Mini-Discussion by Micha 15 minutes
Class Discussion 30 minutes
Hackathon 90 minutes
Present and Reflect 10 minutes
Project Questions 5 minutes
Total 150 minutes

Datasets

You should already have both of these datasets. Refer to Challenge Week 12 for Weather Data and the Yelp Hackathon.

Repository

Submit your answers here

Teams

Get into teams of 4 or 5 for this hackathon. You select your team. Do it ASAP so we can get started :)

Small Group Discussion

We are going to give you 15 minutes to discuss the following questions as a group. Don’t linger to long on a given question, reason through a simple answer and move on. We’ll discuss these as a group before starting the hackathon:

  • Data questions
    • How could the weather be affecting what you find in the yelp dataset? (Explain)
    • Could the yelp dataset have any affect on the weather dataset?
    • What insights would you be able to get from the yelp dataset? How could these be enhanced by connecting them to the weather dataset?
  • Methods Questions
    • What variables may contain useful cross-correlations between the two datasets?
    • What if you used the texts of the reviews instead of just the ratings? How could this change what you analyze?
  • Bias
    • What bias may exist in the datasets?
    • What if we told you only yelp reviews >3 were in the dataset? How would this change what you could learn from it?
    • How would we workaround the kinds of biases listed in the above two questions?

Hackathon Objectives

  1. Try to analyze how weather might affect yelp reviews
  2. Consider visualizations for showing this relationship
  3. Try and tell a story with your findings
  4. Look for another relationship in this dataset

Objective 1: Analyze

Start by choosing a location to analyze, and choose 5 days that were rainy and 5 days that were sunny:

  • Pull the weather data for those days
  • Pull the Yelp reviews for those days
  • Is the average review on each data correlated to the precipitation?
  • Is it correlated to the temperature?
  • Hypothesize how you’d be able to make your conclusions stronger. Tell us about the potential biases and weaknesses given the current analysis.

Objective 2: Visualize

Think about how you’d visualize this relationship:

  • What visualizations would be helpful for showing this correlation?
  • Which would NOT be useful?

Objective 3: Tell a story

Take the analysis you did in Objective 1 and implement a visualization from Objective 2. Use these statistics and graphics to write up a small story that would convince a reader of what you’ve found.

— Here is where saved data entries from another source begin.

| compound | symmetry | method | result |
|---|---|---|---|
| B5Sc3Sn | P-6m2 | PBE | volumetric mass density 4.60 g/cm³; energy relative to the most stable decomposition products 38 meV/atom; cohesive energy 5.94 eV per atom; electronic density of states at the Fermi level N(EF) 0.38 per eV per atom |
| AsBiCs2Zr | C2/m | r2SCAN | volumetric mass density 4.74 g/cm³; energy relative to the most stable decomposition products 118 meV/atom; cohesive energy 3.17 eV per atom |
| LiPtH3 | Pm-3m | PBEsol | volumetric mass density 7.92 g/cm³; electronic density of states at the Fermi level N(EF) 0.11 per eV per atom |
| CoFNa4O4 | C2/m | r2SCAN | volumetric mass density 2.97 g/cm³; energy relative to the most stable decomposition products 52 meV/atom; cohesive energy 3.80 eV per atom |
| PScSe4Th2 | C2/c | r2SCAN+rVV10 | volumetric mass density 7.07 g/cm³; energy relative to the most stable decomposition products 76 meV/atom; cohesive energy 5.79 eV per atom |
| MnN3V2 | P-62m | r2SCAN | volumetric mass density 6.47 g/cm³; energy relative to the most stable decomposition products 121 meV/atom; cohesive energy 5.47 eV per atom; electronic density of states at the Fermi level N(EF) 0.27 per eV per atom |
| KEuPdO3 | C2/m | r2SCAN | volumetric mass density 6.28 g/cm³; energy relative to the most stable decomposition products -4 meV/atom; cohesive energy 4.55 eV per atom |
| NaP2Pd4 | Cmmm | PBEsol | volumetric mass density 7.87 g/cm³; electronic density of states at the Fermi level N(EF) 0.37 per eV per atom |
| Be2Co5P | I4/mmm | r2SCAN | volumetric mass density 7.39 g/cm³; energy relative to the most stable decomposition products 108 meV/atom; cohesive energy 4.53 eV per atom; electronic density of states at the Fermi level N(EF) 0.28 per eV per atom |
| NaInP2 | P21 | r2SCAN+rVV10 | volumetric mass density 3.30 g/cm³; energy relative to the most stable decomposition products 92 meV/atom; cohesive energy 3.06 eV per atom |
| Cd2Cl2CuO2 | I4/mmm | r2SCAN+rVV10 | volumetric mass density 6.22 g/cm³; energy relative to the most stable decomposition products 152 meV/atom; cohesive energy 3.22 eV per atom |
| CsBrF6 | R-3 | r2SCAN+rVV10 | volumetric mass density 3.99 g/cm³; energy relative to the most stable decomposition products -76 meV/atom; cohesive energy 2.59 eV per atom |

Simulation summary

## F6PbSi in No. 148
DFT-LDA results
average electron effective mass: 0.86 m_e

## ReSSe, ultrathin sheet
PBEsol+SOC results
computed E_gap: 0.00 eV

## orthorhombic FeSe in No. 67
r2SCAN+rVV10 results
largest on-site spin moment: 2.887 μB

## SSe3TaW in No. 156, -0.75% biaxial strain in the (0001) plane
r2SCAN+rVV10 results
cell volume per atom: 20.5 Å3/atom

## IK3Mo2O7 in No. 194, on the lattice of K3Mo2O7Br
DFT (PBEsol) results
min. optical phonon freq. at Γ (imag. as negative): 26.09 cm⁻¹
average high-frequency dielectric constant: 3.251
static refractive index n(0) averaged over directions: 1.803
double refraction (ne − no): 0.012

## Ru2FeSn in Fm-3m, -2.4% biaxial strain in the (001) plane
DFT (PBEsol) results
cell volume per atom: 14.2 Å3/atom
measured: unstrained Ru2FeSn (Fm-3m): volume 14.91 Å³/atom (diffraction)

## NbSSe, ultrathin sheet, +1.5% uniaxial strain in its plane, at right angles to a shortest lattice vector
DFT (PBEsol) results
remark: doubtful
work function Φ: 5.70 eV

## SSe5Sn3 in No. 156, -1.5% uniaxial strain along [0001]
DFT (PBE) results
harmonic mean of the directional hole effective masses: 0.479 m_e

Simulation summary

| Formula | Symmetry | Theory | Square of the largest thickness-shear coupling factor k [%] | Maximum effective transverse piezoelectric coefficient e31,f [C/m2] | Maximum energy harvesting figure of merit [GPa] |
|---|---|---|---|---|---|
| NbRhSn | F-43m | DFT (r2SCAN) | 3.6 | 1.02 | 3.7 |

First-principles data

At the GFN1-xTB (tight binding) level, SnSi6C7 (R3m) shows a harmonic mean of the directional hole effective masses of 1.221 m_0.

| crystal | symmetry | system | functional | computed energy gap [eV] |
|---|---|---|---|---|
| TaNbPd10Ag4 | Cmmm | - | DFT (LDA) | 0.0 |
| MgGa2 | I4/mmm | (110) surface, 6.4 Å film | DFT (r2SCAN) | 0.0 |
| LiCdHgGaTe₄ | I4̄, tetragonal | - | hybrid DFT (HSE06) | 1.6 |
| IrSbTe | P2₁3, cubic | - | DFT (LDA) | 0.7 |
| Hf4NO | P21/c | (110) surface, 9.3 Å film | hybrid DFT (HSE06) | 0.0 |
| EuPd₃(111) surface | Pm3̄m, cubic | slab thickness = 7.1 Å | hybrid DFT (HSE06) | 0.0 |
| Si₈Ge₅CSn₂ | Pm, monoclinic | - | hybrid DFT (HSE06) | 0.0 |
| Sc3As2S | P-3m1 | (10-10) surface, 9.8 Å film | DFT (r2SCAN) | 0.0 |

Computed values

MgGa2F6 in C2/c; r²SCAN; field gradient Vzz (Mg): -1.33 ×10²¹ V/m²; field gradient's asymmetry (Mg): 0.78; quadrupole coupling size (Mg): 6.41 MHz; highest NQR line (Mg): 1.76 MHz; field gradient Vzz (Ga): -10.3 ×10²¹ V/m²; field gradient's asymmetry (Ga): 0.52
Ti3Si in I-4; r²SCAN; field gradient Vzz (Si): 1.47 ×10²¹ V/m²; field gradient's asymmetry (Si): 0.31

Computed values

compound & space group & system & method & result \\
\hline
LuGa2AlS6 & R3 & +4.5% biaxial strain in the (0001) plane & GGA-PBEsol & a-axis lattice constant 6.538 Å; unit-cell parameter c 16.31 Å; density ρ 4.405 g/cm3; nearest-neighbor distance averaged over all atoms 2.440 Å; minimum first-shell distance around Lu 2.671 Å; distance from Lu to its farthest first-shell neighbor 2.693 Å \\
Ga$_{2}$AlAs$_{3}$ & Imm2, No. 44 & +2% biaxial strain in the (001) plane, other dimensions held & GGA-PBEsol & nearest-neighbor distance averaged over all atoms 2.484 Å; minimum first-shell distance around Al 2.486 Å; distance from Al to its farthest first-shell neighbor 2.491 Å \\
ScGa$_{2}$AlO$_{6}$ & Cm, No. 8 & - & GGA-PBE & calculated band gap E$_{g}$ 3.3 eV \\
CdMnSe$_{2}$ & Cm, No. 8 & +0.75% uniaxial strain along [001] & GGA-PBEsol & volume 26 Å3/atom \\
First-principles data

We ran optB88-vdW//rev-vdW-DF2 on c-CH2CH2CH2CH2CH2CH2CH2CH2/Cu(111) (remark: the same calculation in rev-vdW-DF2 missed its lab check on binding energies) and found that its ΔG_ads (harmonic approximation, 200 °C, 10 Pa) is 0.41 eV, its ΔG_ads (harmonic approximation, 300 °C, 10 Pa) is 0.66 eV and its ΔG_ads (harmonic approximation, 400 °C, 10 Pa) is 0.90 eV.
We ran rev-vdW-DF2 on AlCl3 adsorbed on the Ru(0001) surface (remark: this method missed its lab check on binding energies; some starts fell apart, so it may be short-lived) and found that its ΔG_ads (harmonic approximation, 200 °C, 10 Pa) is -1.09 eV, its ΔG_ads (harmonic approximation, 300 °C, 10 Pa) is -0.84 eV and its ΔG_ads (harmonic approximation, 400 °C, 10 Pa) is -0.60 eV.
When SiCl3N(CH3)2 adsorbed on Si-terminated TaSi2(10-12) is calculated with rev-vdW-DF2 (remark: this method missed its lab check on binding energies), the ΔG_ads (harmonic approximation, 200 °C, 10 Pa) is 0.65 eV, the ΔG_ads (harmonic approximation, 300 °C, 10 Pa) is 0.92 eV and the ΔG_ads (harmonic approximation, 400 °C, 10 Pa) is 1.19 eV.
We ran optB88-vdW//rev-vdW-DF2 on SiBr3CH3 surface species on a NbSi2(10-12) slab with silicon termination (remark: the same calculation in rev-vdW-DF2 missed its lab check on binding energies) and found that its ΔG_ads (harmonic approximation, 200 °C, 10 Pa) is 0.74 eV, its ΔG_ads (harmonic approximation, 300 °C, 10 Pa) is 0.99 eV and its ΔG_ads (harmonic approximation, 400 °C, 10 Pa) is 1.25 eV.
We ran HSE12s on Sr6In2O (space group Fm-3m, cubic) and found that its calculated VBM–CBM gap is 0.00 eV.
We ran r2SCAN on BaNiF6 (space group R-3m, rhombohedral) (biaxially strained by +4.5% in the (0001) plane, cell otherwise fixed) and found that its calculated VBM–CBM gap is 2.11 eV.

Calculated properties

crystal, space group, case, theory, volume [Å³/atom], expt.
intermetallic Zr2InAl, P4/mmm, -, HISS, 20.5, -
beryllium magnesium selenide (BeMg3Se4), R3m, -, DFT (PBEsol), 23.7, -
niobium gallium carbide (Nb6Ga2C), P4/mmm, -, MACE-MPA-0 (machine-learned potential), 16.1, -
GaKGeSe2S2, C2, -, DFT (PBEsol), 27.3, -
copper indium gallium selenide (Cu2InGaSe4), I-4, -1% uniaxial strain along [110], DFT (r2SCAN), 23.1, -
wurtzite cadmium selenide, P6_3mc, -1% biaxial strain in the (10-10) plane, PBEsol+D3(BJ), 27.2, unstrained CdSe (P63mc): volume = 28.05 Å³/atom (diffraction)
intermetallic Pd2Au2Sn, I4/mmm, -, DFT (PBEsol), 16.7, -
intermetallic RhCd2, P4/mmm, -, r2SCAN+rVV10, 20.4, -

Calculated properties

Within HISS, a (100)-oriented orthorhombic Mg$_2$CdZn$_2$Se$_5$ surface (Imm2, No. 44) (film thickness 8.2 Å) (remark: doubtful: it includes the strain energy of another functional's geometry) is found to have a surface formation energy of 0.43 J/m².
Within MACE-MPA-0 (machine-learned potential), a (100)-oriented tetragonal Pd$_4$Au$_5$ surface (I4/mmm, No. 139) (film thickness 8.5 Å) is found to have a surface formation energy of 1.35 J/m².
Within DFT-PBEsol, a (100)-oriented orthorhombic GaAl$_2$As$_3$ surface (Cmc2$_1$, No. 36) (film thickness 12.0 Å) is found to have a surface formation energy of 0.74 J/m².
a (100)-oriented monoclinic Nb$_2$Ti$_3$C$_5$ surface (C2/m, No. 12) (film thickness 13.3 Å) was studied in PET-OMAD-S (machine-learned potential), where its surface formation energy equals 3.94 J/m².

Task: estimate the DFT-HSE06 result for Sc₂GaN₃ (I4/mmm, #139) (9 GPa).
Answer: change in volume -3.775 %

Q: What does DFT-PBEsol give for NiPt3Au4 (R-3m)?
A: The formation energy is 0.06 eV per atom.

Q: What does DFT-HSE06 give for Ca2AgY (P4mm) (remark: doubtful: it includes the strain energy of another functional's geometry)?
A: The formation energy is -0.11 eV per atom.

Task: estimate the DFT-r2SCAN result for CsZnP (P6̄m2, #187).
Answer: mean lattice thermal conductivity at 300 K 4.350 W/(m K), lattice thermal conductivity across the c axis at 300 K 5.401 W/(m K), lattice thermal conductivity along the c axis at 300 K 2.248 W/(m K) and mean lattice thermal conductivity at 300 K with a single isotope of each element 4.495 W/(m K)

Q: What does MEAM (force field) give for L12 CrNi₃ (uniaxial [001] strain of +2%, laterally clamped) (remark: without LO-TO splitting)?
A: The highest zone-center phonon is 266 cm⁻¹.

Task: estimate the SOGGA result for TaRuIrCo (Pmmm, #47).
Answer: volume 13.5 Å³ per atom

Task: estimate the DFT-r2SCAN result for ZnO (F-43m) (+2.25% shear strain between [001] and [110]).
Answer: energy relative to the unstrained cell 1.345 meV/atom and shear stress 1.492 GPa

Task: estimate the r2SCAN+D3(BJ) result for YScCu₂Si₂ (Imm2, #44).
Answer: volume 17.0 Å³ per atom

Task: estimate the AM05 result for Fe6ZnGe (P4/mmm).
Answer: magnetic moment 1.76 μB per atom

Task: estimate the vdW-DF-cx result for LaCo₂In₂B (P4/mmm, #123).
Answer: density of states within about 0.2 eV of the Fermi level 0.612 states/eV per atom, spin polarisation near the Fermi level 18.89 % and largest spin moment on one atom 0.687 μB

Task: estimate the HISS result for K₂NaLiZn₂Te₄ (C222, #21).
Answer: calculated smallest direct gap 2.496 eV

Task: estimate the PET-OMat-S (machine-learned potential) result for AgTi₄SnC₂ (P6̄m2, #187).
Answer: bulk modulus 126 GPa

Imagine you’re being asked to do a (small) writeup for a newspaper or magazine.

Objective 4: Dig Deeper

With whatever time you have left, go through this workflow again, but seek out a different correlation that your group has found or wants to see if it exists. Start by telling us why you chose this correlation.

No need to submit everything for Objective 1 & 2. Do your analysis and skip straight to choosing a visualization and writing up a story.